What struck me most about these experiences is that they make for pretty damn boring reading. That may be from overexposure, since the experiences have become such a part of American pop culture. They've inspired a really bad movie, been parodied on "The Simpsons," and spawned a cottage industry of scam artists. And if that doesn't epitomize pop culture, what does?

The sameness of the stories is a big part of what makes them so reassuring. For if these were mere dreams or hallucinations, why are they so similar? I doubt if any two people have the same dream in one night. Although you would trash my theory if you had a dream on June 25 about singing "Hold Me, Thrill Me, Kiss Me" at karaoke but finding it was out of your range.

While the subject’s religions, or their behavior during life, are not dealt with, they do not seem to be a factor, one way or another, in the pleasantness of the experience. The sensation of peace and unconditional love is the same for all—except for one person who attempted suicide and wound up in some gray purgatory. (Almost all near-death experience researchers take a dim view of suicide, which, I suspect, is due to liability issues. Nobody wants to get sued by the parents of some kid who couldn’t wait to get to the other side.) Nobody’s experiences even remotely resemble the traditional Christian concepts of heaven or hell. So worship the Flying Spaghetti Monster or J.R. “Bob” Dobbs with all your might!
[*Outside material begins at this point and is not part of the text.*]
Calculated properties

At the r²SCAN level, Pt5VP [No. 123] shows a real part of the dielectric function at 633 nm of 11 and an imaginary permittivity ε″ at 633 nm of 30. According to r²SCAN, Ni2FeAl [I4/mmm] has a nearest-neighbour Ni–Al distance of 2.48 Å and a nearest-neighbour Ni–Fe distance of 2.48 Å.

As for you Scientologists, well, you made your own bed.

Moody also does not address cross-cultural differences, which makes me question his methodology. He lists several cultures, mostly Native American peoples, which he did not study because he didn’t have the resources. Yet the back cover mentions that he teaches at the University of Nevada, Las Vegas—within easy driving distance of thousands of Native Americans. Couldn’t Moody break himself away from the craps table long enough to talk to some of them?

Does Life After Life answer your questions about the afterlife? It may leave you with more questions than before. But if you need more evidence of life after death than an ancient edict by some invisible thing in the sky, it might make you rest a little easier.